» TASK STATEMENT:
Decide whether each statement agrees with the text on project execution below, answering yes or no and quoting the words that settle it. The statements are: (a) daily tracking generally gives useful information on a project's larger picture; (b) many project managers find it hard to identify and manage the critical path; (c) the interrelatedness of different projects makes resource leveling simpler.

» SELECTED EXTRACT:
In our last series, we covered the challenges and solutions to project strategy. This series will cover the challenges and solutions to execution in project management. Today, we will discuss the challenges around the plan and schedule.

Project execution is where the rubber meets the road. Some organizations even have a dedicated project execution manager for this critical part of the process.

For a project manager, the brunt of project execution is plan and schedule management. The project manager should spend the duration of the project tracking variances and adjusting the plan and schedule accordingly.

Here are the top 4 challenges to doing so:

1) Using the Right Measurements

The first difficulty in tracking project progress is defining the appropriate level of detail and key measurements (e.g. labor, cost, and schedule) to enable effective measurement of progress. The more detailed and more frequent, the more able the project manager is to identify and communicate the potential gaps between the original expectations and the present reality; however, daily tracking is generally too granular to provide useful information on the larger picture of a project. One the common challenges in this stage is the lack of time many Project Managers have when managing multiple project and multiple stages of the project management execution phase. One of the keys to this stage, then, is finding just the right level of control that is responsive while being realistic and actionable.

2) Tracking the Critical Path

Tracking the critical path is central to project scheduling in project management, yet not all organizations put a premium on it. Many project managers also have difficulty identifying and managing the critical path. When a project manager does not recognize where slack is in a project, they either become inflexible with their schedule or they make changes to the tasks that have an outgrown impact on the project as a whole.

3) Resource Leveling

Project managers must fight an ongoing battle to ensure that plans are resource leveled, while actual work betrays expectation, people take vacation, tasks get delayed, and so forth. A single project delay among any of the projects could have a significant ripple effect that requires the teamwork of multiple managers to resolve. The interrelatedness of different projects—which share resources and deliverables—complicates things even further.

4) Communicating with Stakeholders

As we covered in the post on “Meeting the Original Business Case,” ongoing communication about project progress with stakeholders is critical. Project managers must communicate project milestones and budget performance in real time or else the project status is not credible, the opportunity to control the project through effective communicating is lost. Organizations that do not require this communication dilute the responsibility of the project manager by not know when and why projects have gone off track.

» DATASET EXTRACT:

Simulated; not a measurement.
{"material": "amorphous Zn₀.₈Ta₀.₂O₁.₃ on monolayer WS₂", "family": "amorphous insulators on monolayer channels", "design": {"channel": "WS2", "host": "Zn", "guest": "Ta", "share": 0.2, "nitrogen": 0}, "what": "one periodic stack of amorphous Zn₀.₈Ta₀.₂O₁.₃ and monolayer WS₂, with two interfaces", "formula": "Ta12W12Zn48H8O82S24", "method": "A stack is periodic, with one perfect trigonal prismatic sheet of 12 formula units between the two faces of a film of the insulator. The film was melted and quenched alone by the learned potential PET-MAD, with every mass set to 25 u, and four hydrogens on each face, which extra anions balance (two H₂O in an oxide). Restraints kept it within 21 Å, the anions apart, and each hydrogen on an anion near its face. That potential, with D3's dispersion, laid the sheet on the film and set the stack's height. Then r²SCAN+rVV10 relaxed its atoms for up to about eight steps at Γ, and r²SCAN at one other k-point lined up the sheet and the film's middle by the potentials at their atoms. The insulator's edges are medians over 6 cells of the glass alone, which PET-MAD quenched and r²SCAN relaxed. They are from PBE0 with 1/ε∞ of exact exchange, in one snapshot of PET-MAD's zero-point and 300 K vibrations. The sheet is cut from the 2H crystal, as r²SCAN+rVV10 relaxes that. Its edges are the free sheet's in HSE06, each moved as spin–orbit coupling moves r²SCAN's. The code is our DFT code, but for the crystal, the spin–orbit shifts and the glass's ε∞, which are VASP's.", "check_against_measurements": {"summary": "This method failed its check, against 20 barriers for holes by photoemission on MoS₂ and WS₂ of one or more layers. A change of insulator was 1.31 eV off (root mean square), where 0.5 was allowed and predicting no change gives 1.28. The values were 1.0 eV off, and the worst, one each of TiO₂ and ZnO, 2.5 eV. Three changes of channel on silica were 0.95 eV off, against 0.57. Six conduction edges by internal photoemission were from 0.4 eV too low to 1.4 eV too high. These figures are from before hydrogen was tethered to the anions in the melt. The channel's gap, which the barrier for electrons subtracts, is unchecked, as are the density, the permittivity and the bonds.", "properties": {}}, "caveats": ["The barriers rest on the dipoles of the film's faces, which the potential and the assumed amount of hydrogen set, and the standard errors leave that out. The potential feels no long-range field, and nothing keeps a film unpolarised. So a stack's barriers are for the film's middle, between faces whose own can differ by 2 eV. An insulator that is grown on a sheet may meet it quite differently, and its screening of the sheet's gap isn't included.", "A stack has a gap if r²SCAN gives it over 0.3 eV at its one k-point. The others are averaged in, and the mean is unsound if they are the majority.", "By our own rule, a cell is partly crystallised if its cations' strongest Bragg peak is over half a perfect crystal's. Glassy ones have 0.15 to 0.4 of it, and some lie between.", "The hybrid's gaps of these glasses can miss those of real films by about 2 eV either way. Silica's is 9.9 eV against a measured 8.9 (Afanas'ev and Stesmans, 2000).", "The quick quench leaves defects in some films, such as molecules of water, or silicon with under four anions."], "this_stack": {"electron_barrier_ev": 0.85, "hole_barrier_ev": 1.325, "r2scan_gap_at_one_k_point_ev": 2.308}, "mean_of_all_stacks": {"electron_barrier_ev": 0.797, "hole_barrier_ev": 1.379, "percent_with_a_gap": 100.0}, "partly_crystallised": false, "strongest_bragg_peak_of_the_cations": 0.22, "closest_pair_across_without_hydrogen": {"atoms": "S–O", "angstrom": 2.96}, "hydrogens_on_no_anion": 0, "quench_ps": 15.9, "structure_from_learned_potential": {"lattice_angstrom": [[10.97, 0.0, 0.0], [-5.485, 9.5, 0.0], [0.0, 0.0, 26.573]], "sites_fractional": [["W", 0.2119, 0.6636, 0.0642], ["S", 0.8793, 0.3305, 0.0047], ["S", 0.8782, 0.3304, 0.1219], ["W", 0.3802, 0.9971, 0.0638], ["S", 0.0461, 0.6638, 0.0047], ["S", 0.0434, 0.6628, 0.1221], ["W", 0.2116, 0.1653, 0.0636], ["S", 0.8782, 0.8302, 0.0046], ["S", 0.8788, 0.8316, 0.1222], ["W", 0.3784, 0.4973, 0.0638], ["S", 0.0456, 0.1646, 0.0047], ["S", 0.0451, 0.1633, 0.1226], ["W", 0.5455, 0.8301, 0.0634], ["S", 0.2117, 0.4976, 0.0053], ["S", 0.2123, 0.4973, 0.1234], ["W", 0.545, 0.3306, 0.0631], ["S", 0.2136, 0.9973, 0.0063], ["S", 0.2109, 0.9967, 0.1214], ["W", 0.7118, 0.6636, 0.0634], ["S", 0.3779, 0.3305, 0.0045], ["S", 0.3793, 0.3309, 0.1219], ["W", 0.8792, 0.9977, 0.0632], ["S", 0.5449, 0.6635, 0.0048], ["S", 0.546, 0.6645, 0.1224], ["W", 0.7124, 0.1636, 0.0631], ["S", 0.3782, 0.8299, 0.0051], ["S", 0.3804, 0.8315, 0.1224], ["W", 0.8781, 0.497, 0.0632], ["S", 0.5452, 0.1634, 0.0046], ["S", 0.5468, 0.1648, 0.1216], ["W", 0.0435, 0.8287, 0.0633], ["S", 0.7116, 0.4971, 0.0044], ["S", 0.7113, 0.4968, 0.1222], ["W", 0.0459, 0.3304, 0.0641], ["S", 0.712, 0.9966, 0.0044], ["S", 0.7125, 0.9971, 0.1219], ["O", 0.0646, 0.9868, 0.9091], ["Ta", 0.0004, 0.6558, 0.6352], ["O", 0.9487, 0.0853, 0.2388], ["O", 0.8239, 0.5798, 0.6692], ["O", 0.7391, 0.1572, 0.3367], ["O", 0.4526, 0.0087, 0.2777], ["O", 0.6492, 0.0875, 0.7369], ["O", 0.1606, 0.5708, 0.7963], ["O", 0.9599, 0.395, 0.376], ["O", 0.7785, 0.651, 0.7798], ["O", 0.8855, 0.8671, 0.6113], ["O", 0.1309, 0.4458, 0.2797], ["O", 0.2446, 0.666, 0.4639], ["O", 0.953, 0.5053, 0.4949], ["Zn", 0.9364, 0.6958, 0.7416], ["Zn", 0.0147, 0.4651, 0.7322], ["O", 0.3694, 0.739, 0.5746], ["O", 0.2488, 0.3262, 0.8415], ["Zn", 0.2396, 0.4018, 0.4234], ["O", 0.3092, 0.9817, 0.7298], ["Zn", 0.2518, 0.4585, 0.7899], ["O", 0.4001, 0.0631, 0.5709], ["Zn", 0.4118, 0.1805, 0.7105], ["Ta", 0.4183, 0.3213, 0.8116], ["Zn", 0.5604, 0.184, 0.2362], ["O", 0.5664, 0.6323, 0.6736], ["Zn", 0.3041, 0.507, 0.2371], ["O", 0.2999, 0.4549, 0.62], ["O", 0.8961, 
emptied and relaxed. Two of the film's atoms count as bonded up to 0.33 Å over their covalent radii's sum, unless both are Si, Ge, B or P and they share two or more N, O or C neighbours. A bond is listed as broken or made only if their distance also changes by over 0.5 Å, and a metal's contacts with metals, Si or Ge aren't listed.", "this_charge's_mean_energy_over_the_stablest_at_mid-gap_eV": {"r²SCAN": 0.42, "HSE06": 0.29}, "mean_barrier_eV": {"r²SCAN": 3.33, "r²SCAN+rVV10": 3.34, "PBEsol": 3.19, "HSE06": 3.2, "DD-PBE0": 3.17}, "methods_spread_percent_of_r²SCAN's": 5, "methods_agree_on_the_cells'_order": false, "rates": {"about": "log₁₀ of the rate a second of such a move, from each method's mean barrier, with an assumed prefactor of 10¹³ a second, no field, and the film and the charge unchanged. An error of 0.2 eV is 1.5 powers of ten at 400 °C.", "100 °C": {"r²SCAN": -32.0, "r²SCAN+rVV10": -32.1, "PBEsol": -30.1, "HSE06": -30.2, "DD-PBE0": -29.8, "r²SCAN's_slowest_and_fastest_cells": [-36.7, -28.8]}, "400 °C": {"r²SCAN": -11.9, "r²SCAN+rVV10": -12.0, "PBEsol": -10.9, "HSE06": -11.0, "DD-PBE0": -10.7, "r²SCAN's_slowest_and_fastest_cells": [-14.5, -10.2]}}, "by_cell": {"cell 1": {"search": "6 paths that a learned potential proposed, 391 pulls (24 of them drawing together atoms of the film that had lost a bond) and 10 bands met 116 sites and 21 converged saddles, in 10,970 force calls, of which the last 7,296 gained little or nothing.", "barrier_eV": {"r²SCAN": 3.23, "r²SCAN+rVV10": 3.24, "PBEsol": 2.73, "HSE06": 3.04, "DD-PBE0": 3.06}, "r²SCAN": {"lowest_site": {"film's_bonds_changed": {"broken": {"Si–O": 1}}, "neighbours_Å": "O 1.96, O 2.24, N 2.37, Si 2.41, N 2.43", "guest's_Bader_charge_e": 1.26, "cell's_moment_μB": 3.0, "guest's_Hirshfeld_moment_μB": 2.54, "highest_filled_level": {"over_the_film's_valence_edge_eV": 0.41, "share_on_the_guest": 0.69}, "lowest_empty_level": {"over_the_film's_valence_edge_eV": 2.87, "share_on_the_guest": 0.63}, "film's_strain_energy_eV": 3.53, "atoms_within_3.6_Å_of_the_guest_xyz": "O 1.28 0.50 1.40; O 0.92 1.84 -0.88; N -1.99 -0.82 1.01; Si -2.01 0.94 0.95; N -1.59 -0.69 -1.70; Si -2.31 -1.71 -0.50; Si -2.17 0.89 -1.99; Si 0.87 1.59 2.50; N -1.06 -2.94 -0.39; N -2.73 1.50 -0.54; O 1.65 -2.52 -1.26; Si 1.79 2.73 0.27; Si 0.00 2.75 -1.96; O -0.51 1.16 3.25; N -0.98 1.71 -2.89; O 0.23 -2.87 2.10; Si 0.21 -3.17 -1.69"}, "highest_top": {"distance_from_the_lowest_site_Å": 6.4, "film's_bonds_changed_since_then": {"made": {"Si–O": 1}}, "neighbours_Å": "O 2.16, O 2.20, N 2.26, N 2.47, Si 2.58, N 2.80", "guest's_Bader_charge_e": 0.88, "cell's_moment_μB": 3.0, "guest's_Hirshfeld_moment_μB": 2.46, "highest_filled_level": {"over_the_film's_valence_edge_eV": 1.13, "share_on_the_guest": 0.55}, "lowest_empty_level": {"over_the_film's_valence_edge_eV": 2.43, "share_on_the_guest": 0.51}, "film's_strain_energy_eV": 1.24, "atoms_within_3.6_Å_of_the_guest_xyz": "O 2.07 0.39 -0.48; O -0.82 -1.76 -1.04; N -2.21 0.23 -0.41; N 1.23 0.67 2.04; Si -0.28 1.59 2.01; Si 1.85 1.68 0.67; N 0.38 2.66 0.76; Si -1.97 -0.86 -1.81; Si -2.55 -0.25 1.28; O -1.73 -1.61 1.62; Si 0.55 -2.66 -1.04; Si 2.37 -0.34 -1.99; N -1.97 1.14 2.14; O 0.91 -3.12 0.47; N 1.81 -2.00 -2.01; N -1.24 -0.15 -3.22; O 1.51 0.29 -3.24"}, "hops": [{"top_eV": 1.9, "neighbours_at_the_top_Å": "O 2.16, O 2.24, O 2.34, O 2.47", "next_site_eV": 1.11, "neighbours_there_Å": "O 2.10, N 2.18, O 2.19", "guest_moves_Å": 1.6, "film's_largest_move_Å": 1.9, "lesser_sites_passed": 3}, {"top_eV": 1.87, "neighbours_at_the_top_Å": "N 2.31, O 2.33, N 2.82, Si 3.05", "next_site_eV": 1.83, "neighbours_there_Å": "N 2.06, N 2.46, Si 2.51, O 2.58", "guest_moves_Å": 3.6, "film's_largest_move_Å": 0.9, "lesser_sites_passed": 2}, {"top_eV": 3.23, "neighbours_at_the_top_Å": "O 2.16, O 2.20, N 2.26, N 2.47, Si 2.58, N 2.80",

» YOUR RESPONSE:
(a) No. The text says that "daily tracking is generally too granular to provide useful information on the larger picture of a project".
(b) Yes. The text states, "Many project managers also have difficulty identifying and managing the critical path."
(c) No. According to the text, the interrelatedness of different projects "complicates things even further".